Symmetric Werner states in any dimension $n\geq 2$ provide examples.
Let's take $n=2$ as an example for simplicity. Define $\rho\in\mathrm{D}(\mathbb{C}^2\otimes\mathbb{C}^2)$ as
$$
\rho = \frac{1}{6}\,
\begin{pmatrix}
2 & 0 & 0 & 0\\
0 & 1 & 1 & 0\\
0 & 1 & 1 & 0\\
0 & 0 & 0 & 2
\end{pmatrix},
$$
which is proportional to the projection onto the symmetric subspace of $\mathbb{C}^2\otimes\mathbb{C}^2$. The projection onto the symmetric subspace is always separable, but here you can see it easily by applying the PPT test.
The rank of $\rho$ is 3.
It is possible to write $\rho$ as
$$
\rho = \frac{1}{4}\sum_{k = 1}^4 u_k u_k^{\ast} \otimes u_k u_k^{\ast}
$$
by taking $u_1,\ldots,u_4$ to be the four tetrahedral states, or any other four states that form a SIC (symmetric information-complete measurement) in $\mathbb{C}^2$. It is, however, not possible to express $\rho$ as
$$
\rho = \sum_{k = 1}^3 p_k x_k x_k^{\ast} \otimes y_k y_k^{\ast}
$$
for any choice of unit vectors $x_1,x_2,x_3,y_1,y_2,y_3\in\mathbb{C}^2$ and probabilities $p_1, p_2, p_3$. To see why, let us assume toward contradiction that such an expression does exist.

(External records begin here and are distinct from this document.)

Computed values

[transition-state theory with Eckart tunneling on ωB97M-V//ωB97X-D3(BJ)] gas-phase abstraction Ru(C2H5)Cp(CO)2 + OH → Ru(C2H4)Cp(CO)2 + H2O (remark: not checked against measurements; overstated, as the saddle lies below the reactants): log10 of the rate constant in cm³ molecule⁻¹ s⁻¹ (100 °C, high-pressure limit) = -12.9, log10 of the rate constant in cm³ molecule⁻¹ s⁻¹ (200 °C, high-pressure limit) = -12.9, log10 of the rate constant in cm³ molecule⁻¹ s⁻¹ (300 °C, high-pressure limit) = -12.9, log10 of the rate constant in cm³ molecule⁻¹ s⁻¹ (400 °C, high-pressure limit) = -12.9
[transition-state theory with Eckart tunneling on PW6B95-D3(BJ)//ωB97X-D3(BJ)] the gas-phase silylation TiCl4 + SiHCl3 → Ti(SiCl3)Cl3 + HCl (remark: not checked against measurements): log10 of the rate constant in cm³ molecule⁻¹ s⁻¹ (100 °C, high-pressure limit) = -41.0, log10 of the rate constant in cm³ molecule⁻¹ s⁻¹ (200 °C, high-pressure limit) = -35.3, log10 of the rate constant in cm³ molecule⁻¹ s⁻¹ (300 °C, high-pressure limit) = -31.5, log10 of the rate constant in cm³ molecule⁻¹ s⁻¹ (400 °C, high-pressure limit) = -28.9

We ran PBE+D3(BJ) on TiCl4 [P2/c] (cell parameters taken from HfCl4) and found that its total (electronic + ionic) dielectric constant is 6.8. We ran DFT (PBEsol) on NbCoSn [F-43m] (+0.75% biaxial strain in the (001) plane) (remark: doubtful) and found that its total (electronic + ionic) dielectric constant is 36.1. When LuOCl [P4/nmm] is calculated with DFT-LDA, the total (electronic + ionic) dielectric constant is 16.7. When α-quartz SiO2 [P3221] (-1.5% uniaxial strain along [1-100]) is calculated with DFT (PBEsol), the total (electronic + ionic) dielectric constant is 4.7. Experiment gives unstrained SiO2 (quartz, P3121) a static permittivity of 4.52.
Computed values

[DFT (LDA)] Cu3Mn [Cmmm, no. 65] (remark: not the ground state; doubtful: it includes the strain energy of another functional's geometry): enthalpy of formation = 0.3 eV atom⁻¹
[Vashishta (force field)] InP: mean atomic volume = 25 A^3/atom [lab value: volume = 25.03 Å³/atom (diffraction)]
[HSE06@PBE] M'-TaYO4 [P2/c, no. 13], -0.8% biaxial strain parallel to (001): theoretical smallest valence-to-conduction band gap at the same k-point = 6.331 eV [lab value: unstrained TaYO4 (C2/c): band gap = 5.0 eV (transmittance)]
[SCAN] HfTiCN [Cm, no. 8]: DOS within ~0.2 eV of EF = 0.299 states/eV per atom
[r2SCAN+rVV10] MoCo6Si6 [P6/mmm, no. 191]: DOS within ~0.4 eV of EF = 0.520 states/eV per atom
[GW (G₀W₀@PBEsol)] Al2LiNaO4 [C2/m, no. 12]: theoretical smallest valence-to-conduction band gap at the same k-point = 8.422 eV
[DFT (LDA)] defect chalcopyrite Ga2ZnSe4: enthalpy of formation = -0.6 eV atom⁻¹
[PBE+U] CdFeTi2O6 [Pmc21]: largest local spin magnetic moment μ_spin = 3.750 μB
[DFT (PBEsol)] Sn3HfSe8 [I-42m, no. 121], -0.75% biaxial strain parallel to (001): lattice strain perpendicular to the (001) planes = 0.840 %
[DFT (PBEsol)] Mn5FeSn2 [Amm2], +2% uniaxial strain along [010], other dimensions held: theoretical bandgap energy = 0.0 eV
[PET-OMat-S (machine-learned potential)] PbHg4S5 [Imm2], -1% biaxial strain in the (100) plane: mean atomic volume = 28 A^3/atom
[DFT (LDA)] Pd3PbTe4 [Pmmm, no. 47]: mean atomic volume = 29 A^3/atom
[PET-OMat-S (machine-learned potential)] TiNbSi4 [C2/m, no. 12], +1.5% biaxial (001) strain at constant perpendicular cell length: energy relative to the unstrained structure = 6.247 meV per atom, average in-plane stress (tensile positive) = 4.357 GPa
[DFT (PBEsol)] LuScO3 [R-3c, no. 167]: mean atomic volume = 13 A^3/atom
[DFT (PBEsol)] CrCuKN2 [P-4m2, no. 115], in the KCuWN2 lattice (remark: doubtful): DOS within ~0.2 eV of EF = 0.370 states/eV per atom
[DFT (PBE)] In2TaScAs2 [F222, no. 22], +2.25% biaxial (001) strain at constant perpendicular cell length: DOS within ~0.2 eV of EF = 0.505 states/eV per atom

Observe first that because the image of $\rho$ is the symmetric subspace, the vectors $x_k$ and $y_k$ must be scalar multiples of one another for each $k$, so there is no loss of generality in assuming $y_k = x_k$. Next we will use the fact that if $\Pi$ is any rank $r$ projection operator and $z_1,\ldots,z_r$ are vectors satisfying
$$
\Pi = z_1 z_1^{\ast} + \cdots + z_r z_r^{\ast},
$$
then it must be that $z_1,\ldots,z_r$ are orthogonal unit vectors. Using the fact that $3\rho$ is a projection operator, we conclude that $p_1 = p_2 = p_3 = 1/3$ and $x_1\otimes x_1$, $x_2\otimes x_2$, $x_3\otimes x_3$ are orthogonal. This implies that $x_1$, $x_2$, $x_3$ are orthogonal. This, however, contradicts the fact that these vectors are drawn from a space of dimension 2, so we have a contradiction and we're done.
More generally, the symmetric Werner state $\rho\in\mathrm{D}(\mathbb{C}^n\otimes\mathbb{C}^n)$ is always separable and has rank $\binom{n+1}{2}$ but cannot be written as a convex combination of fewer than $n^2$ rank one separable states (and that is only possible when there exists a SIC in dimension $n$). This fact is proved in a paper by Andrew Scott [[arXiv:quant-ph/0604049]][1].
[1]: https://arxiv.org/abs/quant-ph/0604049